■ YOUR INSTRUCTIONS ■
Everything in the records should be repeated exactly.

+ + + + +

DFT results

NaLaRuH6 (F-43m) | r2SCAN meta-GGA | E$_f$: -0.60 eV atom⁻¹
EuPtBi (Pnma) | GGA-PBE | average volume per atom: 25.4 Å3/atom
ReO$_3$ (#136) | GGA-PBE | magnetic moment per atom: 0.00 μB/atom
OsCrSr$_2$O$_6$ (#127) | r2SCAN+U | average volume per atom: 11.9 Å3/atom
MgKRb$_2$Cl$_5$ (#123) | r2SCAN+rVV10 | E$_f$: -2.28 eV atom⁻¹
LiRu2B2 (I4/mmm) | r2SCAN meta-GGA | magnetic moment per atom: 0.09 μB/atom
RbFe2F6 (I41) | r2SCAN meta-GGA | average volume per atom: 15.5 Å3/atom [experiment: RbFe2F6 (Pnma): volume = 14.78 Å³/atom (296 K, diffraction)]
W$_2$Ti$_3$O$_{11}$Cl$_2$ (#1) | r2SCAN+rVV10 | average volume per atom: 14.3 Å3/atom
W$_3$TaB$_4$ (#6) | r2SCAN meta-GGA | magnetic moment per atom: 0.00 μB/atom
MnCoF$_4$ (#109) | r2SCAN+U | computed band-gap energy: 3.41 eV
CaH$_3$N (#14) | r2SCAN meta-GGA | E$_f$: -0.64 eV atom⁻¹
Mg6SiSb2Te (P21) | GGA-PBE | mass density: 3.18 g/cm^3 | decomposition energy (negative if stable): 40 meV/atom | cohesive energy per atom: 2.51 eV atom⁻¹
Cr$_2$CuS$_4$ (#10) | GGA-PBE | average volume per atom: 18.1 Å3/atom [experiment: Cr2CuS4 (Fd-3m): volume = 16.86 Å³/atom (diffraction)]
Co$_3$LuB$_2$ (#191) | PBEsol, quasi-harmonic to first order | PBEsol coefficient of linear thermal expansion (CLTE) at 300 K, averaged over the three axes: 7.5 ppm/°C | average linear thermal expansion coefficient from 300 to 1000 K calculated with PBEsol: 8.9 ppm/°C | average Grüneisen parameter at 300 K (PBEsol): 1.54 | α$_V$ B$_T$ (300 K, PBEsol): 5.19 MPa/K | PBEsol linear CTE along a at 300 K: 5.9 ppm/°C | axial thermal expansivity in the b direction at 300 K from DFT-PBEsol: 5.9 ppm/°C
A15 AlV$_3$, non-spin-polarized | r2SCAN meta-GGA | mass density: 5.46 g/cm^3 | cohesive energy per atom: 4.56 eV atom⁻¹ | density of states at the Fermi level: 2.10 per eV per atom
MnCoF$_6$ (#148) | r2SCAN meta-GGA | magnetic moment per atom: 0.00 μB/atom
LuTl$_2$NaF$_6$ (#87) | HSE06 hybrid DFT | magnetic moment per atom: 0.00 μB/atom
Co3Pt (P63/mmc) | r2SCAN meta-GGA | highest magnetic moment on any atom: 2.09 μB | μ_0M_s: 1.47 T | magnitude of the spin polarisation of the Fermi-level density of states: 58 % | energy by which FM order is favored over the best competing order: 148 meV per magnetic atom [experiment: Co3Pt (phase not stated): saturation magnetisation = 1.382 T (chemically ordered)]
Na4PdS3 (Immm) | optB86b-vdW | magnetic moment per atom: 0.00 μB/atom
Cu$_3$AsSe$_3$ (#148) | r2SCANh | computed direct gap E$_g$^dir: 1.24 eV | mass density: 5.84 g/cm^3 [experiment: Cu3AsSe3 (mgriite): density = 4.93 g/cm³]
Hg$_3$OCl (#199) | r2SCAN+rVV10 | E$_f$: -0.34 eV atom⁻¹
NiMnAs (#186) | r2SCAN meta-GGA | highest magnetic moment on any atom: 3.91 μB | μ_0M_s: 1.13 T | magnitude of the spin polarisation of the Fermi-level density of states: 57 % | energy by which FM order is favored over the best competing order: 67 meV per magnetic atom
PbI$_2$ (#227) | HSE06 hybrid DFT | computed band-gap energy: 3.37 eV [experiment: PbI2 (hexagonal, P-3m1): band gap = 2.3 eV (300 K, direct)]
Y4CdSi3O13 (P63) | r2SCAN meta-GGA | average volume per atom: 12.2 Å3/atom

+ + + + +

■ ANSWER BELOW ■
DFT results

NaLaRuH6 (F-43m) | r2SCAN meta-GGA | E$_f$: -0.60 eV atom⁻¹
EuPtBi (Pnma) | GGA-PBE | average volume per atom: 25.4 Å3/atom
ReO$_3$ (#136) | GGA-PBE | magnetic moment per atom: 0.00 μB/atom
OsCrSr$_2$O$_6$ (#127) | r2SCAN+U | average volume per atom: 11.9 Å3/atom
MgKRb$_2$Cl$_5$ (#123) | r2SCAN+rVV10 | E$_f$: -2.28 eV atom⁻¹
LiRu2B2 (I4/mmm) | r2SCAN meta-GGA | magnetic moment per atom: 0.09 μB/atom
RbFe2F6 (I41) | r2SCAN meta-GGA | average volume per atom: 15.5 Å3/atom [experiment: RbFe2F6 (Pnma): volume = 14.78 Å³/atom (296 K, diffraction)]
W$_2$Ti$_3$O$_{11}$Cl$_2$ (#1) | r2SCAN+rVV10 | average volume per atom: 14.3 Å3/atom
W$_3$TaB$_4$ (#6) | r2SCAN meta-GGA | magnetic moment per atom: 0.00 μB/atom
MnCoF$_4$ (#109) | r2SCAN+U | computed band-gap energy: 3.41 eV
CaH$_3$N (#14) | r2SCAN meta-GGA | E$_f$: -0.64 eV atom⁻¹
Mg6SiSb2Te (P21) | GGA-PBE | mass density: 3.18 g/cm^3 | decomposition energy (negative if stable): 40 meV/atom | cohesive energy per atom: 2.51 eV atom⁻¹
Cr$_2$CuS$_4$ (#10) | GGA-PBE | average volume per atom: 18.1 Å3/atom [experiment: Cr2CuS4 (Fd-3m): volume = 16.86 Å³/atom (diffraction)]
Co$_3$LuB$_2$ (#191) | PBEsol, quasi-harmonic to first order | PBEsol coefficient of linear thermal expansion (CLTE) at 300 K, averaged over the three axes: 7.5 ppm/°C | average linear thermal expansion coefficient from 300 to 1000 K calculated with PBEsol: 8.9 ppm/°C | average Grüneisen parameter at 300 K (PBEsol): 1.54 | α$_V$ B$_T$ (300 K, PBEsol): 5.19 MPa/K | PBEsol linear CTE along a at 300 K: 5.9 ppm/°C | axial thermal expansivity in the b direction at 300 K from DFT-PBEsol: 5.9 ppm/°C
A15 AlV$_3$, non-spin-polarized | r2SCAN meta-GGA | mass density: 5.46 g/cm^3 | cohesive energy per atom: 4.56 eV atom⁻¹ | density of states at the Fermi level: 2.10 per eV per atom
MnCoF$_6$ (#148) | r2SCAN meta-GGA | magnetic moment per atom: 0.00 μB/atom
LuTl$_2$NaF$_6$ (#87) | HSE06 hybrid DFT | magnetic moment per atom: 0.00 μB/atom
Co3Pt (P63/mmc) | r2SCAN meta-GGA | highest magnetic moment on any atom: 2.09 μB | μ_0M_s: 1.47 T | magnitude of the spin polarisation of the Fermi-level density of states: 58 % | energy by which FM order is favored over the best competing order: 148 meV per magnetic atom [experiment: Co3Pt (phase not stated): saturation magnetisation = 1.382 T (chemically ordered)]
Na4PdS3 (Immm) | optB86b-vdW | magnetic moment per atom: 0.00 μB/atom
Cu$_3$AsSe$_3$ (#148) | r2SCANh | computed direct gap E$_g$^dir: 1.24 eV | mass density: 5.84 g/cm^3 [experiment: Cu3AsSe3 (mgriite): density = 4.93 g/cm³]
Hg$_3$OCl (#199) | r2SCAN+rVV10 | E$_f$: -0.34 eV atom⁻¹
NiMnAs (#186) | r2SCAN meta-GGA | highest magnetic moment on any atom: 3.91 μB | μ_0M_s: 1.13 T | magnitude of the spin polarisation of the Fermi-level density of states: 57 % | energy by which FM order is favored over the best competing order: 67 meV per magnetic atom
PbI$_2$ (#227) | HSE06 hybrid DFT | computed band-gap energy: 3.37 eV [experiment: PbI2 (hexagonal, P-3m1): band gap = 2.3 eV (300 K, direct)]
Y4CdSi3O13 (P63) | r2SCAN meta-GGA | average volume per atom: 12.2 Å3/atom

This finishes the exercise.